Whose forgiveness do I seek?
***
In the days leading up to my departure from Amsterdam, I took impulsive bike rides into the city center, quickly selecting and purchasing apparel from Esprit, Didi, Mexx in a whirlwind of muted sentimentality. I was fixating on the extra suitcase I would bring back: finally I acquired it from a second hand shop in Westerpark, a hard shelled navy blue Samsonite. The center of my purpose was packing the suitcase: purple sweater dress, bottles of cranberry wine from Vlieland, Amsterdam map collage, playing cards from a local artist on Witte de Withstraat, luikse wafels, stroop wafels, jumper from Ameland, fuzzy Esprit sweater, Dutch toiletries... and the things that could not fit and would be left behind... As the physical weight of the suitcase grew, its weight as proof—as evidence—likewise grew. My productivity abroad was directly correlated to this suitcase arriving in San Francisco intact and as a fully realized souvenir, while the nostalgia it represented weighed down my ability to proceed into San Francisco unhindered.
But when I think of this I don't think of the metaphysical weight the suitcase put on my psyche; I think of the often overcast summer slowly opening the trees along the canals, the distinct sound of Dutch-Moroccan children playing, and the rush of the sun shining in the afternoon. My misery was the two sides of leaving: the happiness at going home finally, and the reluctant acceptance that I would never have another experience like this again, that time I tried to live in Amsterdam when I was 30.
***
On July 1, 2013, I flew direct from Amsterdam to Philadelphia. When passing through immigration at Schiphol Airport, I was detained for overstaying my tourist visa, and was ultimately banned from entering the EU until July 1, 2014. When I arrived at PHL, the United States was mine, it was foreign, it was fascinating, it was home, I was still an outsider, I had endured many abuses at the hands of myself and of culture and of loneliness.

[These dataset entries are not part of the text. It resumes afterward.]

{"compound": "decomposition of chemisorbed or physisorbed CH₂NH₂ to surface-bound CHNH₂ and H on Al/Rh-terminated RhAl(110)", "method": "RPBE//rev-vdW-DF2", "activation barrier from the adsorbed reactant [eV]": 0.72}
{"compound": "Si(110), with one H on each top Si atom", "system": "etch step (*Si)(*SiH)2SiBr + HF(g) → (*Si)(*SiH)SiBrF + *SiH2 (HF breaking the Si-Si chain bond), 1.25 nm² cell", "method": "r²SCAN+rVV10", "change in the cell's outward dipole (at the transition state, from the surface before the step) [e Å]": -0.12, "Hirshfeld charge of the reacting F atom (at the transition state) [e]": -0.20, "Hirshfeld charge of the reacting H atom (at the transition state) [e]": 0.02, "change in the cell's outward dipole (with the products adsorbed, from the surface before the step) [e Å]": -0.09}
{"compound": "SiOCH model surface of methylated a-SiO₂ (2.8 Si-CH₃/nm², 1.4 OH/nm²)", "system": "bis(cyclopentadienyl)dimethylhafnium adsorbed, 1.45 nm² supercell, gas pressure 10 Pa", "method": "transition-state theory on r²SCAN+rVV10", "remark": "not checked against measurements; one patch of a glass that a learned potential made; the slab may have a lower form", "log10 of the equilibrium fractional coverage by the intact molecule, ignoring reactions (250 °C)": -7.8}
{"compound": "fluorinated (1̄11)-oriented slab of monoclinic ZrO₂ with 18.0 × 10¹⁴ fluorine atoms per cm²", "system": "top Zr atom (originally bonded to already come out onto the surface, 6.4 Å from its site, and has 6 F) carrying 3 hfac (the surface has 3 F fewer), rebuilt surface, 1.33 nm² simulation cell", "method": "r²SCAN+rVV10", "remark": "crowded by its periodic images; the surface has many rebuilt forms, and lower ones may exist; the surface is metastable, as it has a lower form", "Bader charge of the Zr atom [e]": 2.83, "total Bader charge of the ligands [e]": -2.01, "outward displacement of the Zr atom [Å]": -0.03, "length of the Zr atom's shortest bond to the surface [Å]": 2.11, "number of the Zr atom's remaining bonds to the surface": 3}
{"compound": "a 5-atom Ru cluster on Rh(111)", "system": "lowest form found, unreacted with the surface", "method": "RPBE", "remark": "the same calculation in r2SCAN+rVV10 missed its lab check", "binding energy per atom against isolated adatoms (positive if bound) [eV]": 0.80, "energy to detach one atom as an isolated adatom [eV]": 0.91, "energy per atom relative to the bulk metal [eV]": 1.20, "binding energy per atom against free atoms (positive if bound) [eV]": 4.78, "energy to split into adsorbed clusters of 3 and 2 atoms [eV]": 1.46}
{"compound": "gas-phase reaction Nb((CH3)3CN)(N(CH3)2)3 → Nb((CH3)3CN)(CH3NCH2)(N(CH3)2) + HN(CH3)2", "method": "ωB97M-V//PBE0-D3(BJ)", "remark": "not checked against measurements", "reaction enthalpy at 298 K [kJ/mol]": 227.3}
{"compound": "the reaction SiCH3* → CH3* + Si* on Si-terminated CoSi2(111) precovered with 16.1 Si per nm²", "system": "1.12 nm² cell", "method": "r²SCAN+rVV10//rev-vdW-DF2", "remark": "not checked against measurements", "reaction energy (each species adsorbed separately) [eV]": -0.32}
{"compound": "polar orthorhombic (Pca21) HfO2 with Al on 12.5% of the cation sites and compensating vacancies on 3.12% of the O sites, with the dopants filling adjacent cation planes in turn, normal to the polar phase's a axis", "system": "stress-free, Hf28Al4O62 cell, uniform polarization reversal through the tetragonal structure", "method": "PBEsol", "remark": "not checked against measurements; the tetragonal structure is distorted", "switching barrier [meV per formula unit]": 50.8, "energy of the reversed state relative to the start, with the dopants left in place [meV per formula unit]": 18.6, "spontaneous polarization (half the charge switched along c) [μC/cm²]": 36.6}
{"compound": "Cl₂ on Mo(110) precovered with 0.5 ML O in threefold hollow sites, (2×1) cell", "system": "coverage 0.89 per nm², reacted: split into 2 × Cl (on Mo), 1 Cl-Cl bond opened", "method": "r²SCAN+rVV10", "nonlocal dispersion term of the adsorption energy [eV]": -0.40}
{"compound": "decomposition of chemisorbed or physisorbed AlCl₄ to surface-bound AlCl₃ and Cl on Al/Ir-terminated IrAl(110)", "method": "r²SCAN+rVV10//rev-vdW-DF2", "remark": "this method puts whole depositions too far uphill", "reaction energy (each species adsorbed separately) [eV]": -0.54}
{"compound": "α-gallium mononitride", "system": "point defect Be_Ga, q = -1, without phonon-carrier scattering, orientational average", "method": "r²SCAN + T-matrix and Boltzmann transport", "remark": "this method missed its lab check on dopants that give free carriers; the defect's scattering is probably a little low", "threshold defect concentration (lowering the lattice thermal conductivity at 300 K by 10%) [cm⁻³]": 1.5e+19, "threshold defect concentration (lowering the lattice thermal conductivity at 300 K by 50%) [cm⁻³]": 2.6e+20}
{"compound": "tetragonal PPt₅Sn", "space_group": "No. 123", "system": "r2SCAN-relaxed structure", "method": "HSE06 + Boltzmann transport with a constant mean free path", "remark": "not checked against measurements; the lattice has imaginary phonons at 295 K in one or more functionals", "transverse orbital magnetoresistance Δρ/ρ (averaged over three axes, with field times mean free path at 100 T nm) [%]": 0.61, "transverse orbital magnetoresistance Δρ/ρ (averaged over three axes, with field times mean free path at 1000 T nm) [%]": 26, "longitudinal orbital magnetoresistance Δρ/ρ (averaged over three axes, with field times mean free path at 100 T nm) [%]": 0.34, "longitudinal orbital magnetoresistance Δρ/ρ (averaged over three axes, with field times mean free path at 1000 T nm) [%]": 13}
{"compound": "M-phase (P21/c) HfO₂ (1̄11) film with 5 layers of metal ions and vacuum on both sides", "system": "3 H₂O(ads) per side per cell, cell area 44 Å²", "method": "r²SCAN+rVV10", "remark": "not checked against measurements", "mean bond length of OH bound to 2 cations (at the surface) [Å]": 2.18, "mean Bader charge of OH bound to 2 cations (at the surface) [e]": -0.69, "mean bond length of H2O bound to 1 cation (at the surface) [Å]": 2.28, "mean Bader charge of H2O bound to 1 cation (at the surface) [e]": 0.00}
{"compound": "tetragonal GeSi₃", "space_group": "No. 115", "system": "point defect Cu_Si, ordered alloy, 2g site coordinated by 2 Si and 2 Ge, mean distance 2.38 Å", "method": "r²SCAN with HSE06 band edges", "remark": "less sure for a partly filled d or f shell; a charge may not be stable; this method missed its lab check", "transition level above valence band (-1/-2) [eV]": 0.88, "transition level below conduction band (-1/-2) [eV]": 0.04}
{"compound": "Al₂O₃ (amorphous)", "system": "one N2 molecule, min.-energy site, 1 cell, d(center–nearest atom) = 2.38 Å in pristine glass, min. contact d(N···Al) = 2.24 Å", "method": "r²SCAN on r²SCAN+rVV10 geometries", "remark": "not checked against measurements; a learned potential made the glass; for the intact gas, which may also react with the glass", "solution energy (from the free gas, negative if bound) [eV]": 0.90}
{"compound": "SiGe (F-43m) with C on 0.926% of the Ge sites (2.2×10²⁰ cm⁻³)", "system": "ordered alloy, periodic array of neutral dopants, at the undoped r2SCAN lattice, no spin-orbit coupling", "method": "LAK on r²SCAN geometries", "remark": "not checked against measurements", "energy of the conduction valley at L relative to the band edge (undoped host) [eV]": 0.451, "change on doping in the energy of the conduction valley at L relative to the band edge [eV]": -0.086}
{"compound": "gaseous CuO", "system": "name: copper monoxide", "method": "r²SCAN-D4//ωB97X-D3(BJ)", "remark": "not checked against measurements; lacks the spin-orbit correction", "vertical electron affinity [eV]": 1.61}
{"compound": "amorphous phase of In-Ga-Zn-O with 1:3:2 cation stoichiometry", "system": "O atom (bonded to 3 In and 1 Zn; 3.98 Å from the defect) at an O vacancy holding two H (charge 0; as two H on metals; the missing O was bonded to 1 In, 1 Ga and 2 Zn; nearest metals Zn at 1.7 Å, Ga at 1.9 Å, Zn at 2.3 Å, In at 2.4 Å and Zn at 3.5 Å)", "method": "r2SCAN", "remark": "such values missed their lab check; a learned potential made the glass", "quadrupole coupling C_Q of ¹⁷O [MHz]": 1.72, "field-gradient asymmetry η": 0.53}
{"compound": "clean (001) face of TiSi₂ in the C54 structure", "system": "C atom (bonded to 3 H and N; one of 4 alike) of intact adsorbed SiMe2(NMe2)2, areal coverage of 0.64 per square nanometer", "method": "r²SCAN ΔSCF on r²SCAN+rVV10 geometries", "remark": "its lab check passed, but had no case like this; the thin slab distorts; the surface is metastable, as it has a lower form", "core-level C 1s binding energy (from the Fermi level, calibrated to one measured line) [eV]": 286.31}
{"compound": "4H-carborundum", "system": "point defect Si_C, at the k site of C, total magnetic moment 1 μ_B for q = +1 and 0 μ_B for q = 0", "method": "HSE06", "remark": "such energies were too low in their lab check", "vertical emission energy if radiative (electron capture at charge +1) [eV]": 2.47, "vertical photoionization energy (hole release from charge +1) [eV]": 0.67}
{"compound": "NiSi2", "space_group": "Fm-3m", "method": "RPBE on rescaled r²SCAN geometries", "remark": "not checked against measurements", "bulk ballistic conductance per area at 300 K (along [1-10]) [×10¹⁵ S/m²]": 0.595}
{"compound": "octafluorocyclobutane adsorbed on Si0.5Ge0.5(100)-(2×1), with one Cl on each dimer atom", "system": "molecular adsorbate, areal density 0.82 nm⁻²", "method": "RPBE-D3//r²SCAN+rVV10", "remark": "not checked against measurements; one random arrangement of the alloy", "adsorption energy (negative if bound) [eV]": -0.13}
{"compound": "amorphous Ta₂O₅ (4.7 OH per nm²) with Ru(EtCp)2 chemisorbed at a surface O-H site as O-Ru(EtCp)* after loss of one ethylcyclopentadiene molecule", "system": "reaction Ru(EtCp)* + H2 → RuH* + EtCpH, in-plane cell area 1.27 nm²", "method": "optB88-vdW//r²SCAN+rVV10", "remark": "not checked against measurements; a lower path may exist; one patch of a glass that a learned potential made; the adsorbed molecule has a nearly broken bond; the saddle covers only part of the step; the slab has a lower form", "activation barrier (from the adsorbed state) [eV]": 1.27}
{"compound": "amorphous phase of In-Ga-Zn-O with 1:1:2 cation stoichiometry", "system": "Zn atom (bonded to 4 O; 3.80 Å from the defect) at an O vacancy (charge 0; the missing O was bonded to 1 In and 3 Zn; nearest metals In at 1.6 Å, Zn at 1.8 Å, Zn at 2.3 Å, Zn at 2.4 Å and Ga at 3.6 Å)", "method": "r2SCAN", "remark": "not checked against measurements; a learned potential made the glass; with the core hole its sign may differ", "initial-state Zn 1s binding-energy shift (relative to its element's mean in the defect-free film) [eV]": 0.08, "initial-state Zn 1s binding-energy shift (relative to the same atom without the defect) [eV]": 0.14}
{"compound": "clean TiN(100) surface", "system": "reaction [C2H6N]* + Ru(EtCp)(dmpd) → dmpd* + [C2H6N]Ru(EtCp)* (Ru(EtCp)(dmpd) = (2,4-dimethylpentadienyl)(ethylcyclopentadienyl)ruthenium) at a full inhibitor layer of bis(dimethylamino)dimethylsilane (bound by SiMe2(NMe2)2 → SiC4H12N* + C2H6N*; 1.1 per nm²), less one molecule per cell,, in-plane cell area 1.78 nm²", "method": "optB88-vdW//r²SCAN+rVV10", "remark": "not checked against measurements; a structure isn't fully relaxed; its electronic state is in doubt; other bonds change too", "reaction energy (from the separated reactants to the adsorbed products) [eV]": 0.41}
{"compound": "the gas-phase dissociation TiClBr2 → TiBr2 + Cl", "method": "CCSD(T)//ωB97X-D3(BJ)", "remark": "not checked against measurements", "bond dissociation energy at 0 K [eV]": 4.50}
{"compound": "the gas-phase reaction Hf(NMe2)3(NEt2) → Hf(NHEt)(NMe2)3 + C2H4", "method": "PBE0-D3(BJ)", "remark": "not checked against measurements", "reaction enthalpy at 298 K [kJ/mol]": 93.7, "reaction entropy at 298 K and 1 bar [J/(mol K)]": 178}
{"compound": "3-atom Ag cluster on Ru(0001), with a full layer of H in fcc hollows", "system": "non-reacted adsorption configuration", "method": "PBEsol", "remark": "the same calculation in r2SCAN+rVV10 missed its lab check", "energy of the heaped or upright form less the flat-lying form [eV]": 0.31}
{"compound": "bixbyite diindium trioxide", "space_group": "No. 206", "system": "N_O–Sn_In center, charge 0, on the In site with 6 O at 2.18 Å, atom: N with 1 Sn at 2.07 Å and 3 In at 2.12 to 2.19 Å, part of the defect", "method": "HSE06 ΔSCF on r²SCAN geometries", "remark": "such values missed their lab check", "core-level N 1s binding-energy shift (relative to N on O's site at charge -1) [eV]": 0.74}
{"compound": "InGaZnO₄ (amorphous, surface OH: 6.9 nm⁻²)", "system": "band of the Ga-O stretch of OH bonded to Ga (the higher in wavenumber of 2 such; one mode per cell), 1.2 nm² per periodic cell", "method": "PBEsol", "remark": "not checked against measurements; one small patch, and a learned potential made the glass; rough, from few k-points", "infrared intensity (per cell, summed over both in-plane directions) [km/mol]": 100}
{"compound": "gas-phase dissociative ionization e⁻ + Sn(OEt) → Sn⁺ + OEt + 2 e⁻", "method": "ωB97M-V//ωB97X-D3(BJ)", "remark": "not checked against measurements; a structure keeps a stray imaginary mode", "thermochemical threshold energy at 0 K [eV]": 10.11}
{"compound": "amorphous TiO₂ with 4.1 OH per 100 Å² of surface", "system": "reaction O-H* + MoO2Cl2 → O-MoO2Cl* + HCl at a full inhibitor layer of aniline (bound by aniline + OH* → C6H6N* + H2O; 2.7 per nm²), in-plane cell area 1.46 nm²", "method": "HSE06-D3(BJ)//r²SCAN+rVV10", "remark": "not checked against measurements; one patch of a glass that a learned potential made", "transition-state energy (relative to the separated reactants) [eV]": -1.26, "activation barrier (from the adsorbed state) [eV]": 0.32, "shift of the transition-state energy by the inhibitor (inhibited less uninhibited surface, each at its best site) [eV]": -0.19, "reaction energy (from the separated reactants to the adsorbed products) [eV]": -1.40, "reaction energy (from the separated reactants to the separated products) [eV]": -0.86}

Watching the 4th of July fireworks from under the Echo Bridge on the Schuylkill River, I began to move on from the abuses: a sliver of resignation, a sliver of aggression: the way you feel when you discover the thing you pined for all your twenties just destroyed you, and you could not have kept living without having been destroyed... But maybe you still believe it's possible to fall in love.
***
The one thing I learned from Amsterdam is that I need a reason to get up most days of the week, I need the pressure of something at times disdainful to be successful.
I couldn't wait to get away from the thing that made me get up at 7:20 a.m. five mornings a week, and then I was miserable and depressed when I didn't have that very thing, even though theoretically I had Amsterdam.
What is a human without a routine?
I was going back to my job at the library, and couldn't be happier.
***
When the hard shelled navy Samsonite suitcase finally made its way across the U.S., from the Philadelphia Greyhound station to the San Francisco Greyhound station and to my apartment in the Richmond District, opening it was an aromatic poof of my abuses: all the second hand smoke that had clung to the walls and furniture of my room in Amsterdam, a parting gift from the previous inhabit; the light traces of my roommates' Dutch fabric softeners; even the changing seasons on the street and the stiffness brought from hanging clothes to dry in a staircase.
Nineteen months ago I returned to San Francisco, my home: the place where I understand the weather, the place I grew into an adult, the place where my mom has made a life with me. I'm a strange nationalist, a Californian. California, my favorite country.
This blog proceeds accordingly, having honored its mandate for ashamed and/or reflective silence.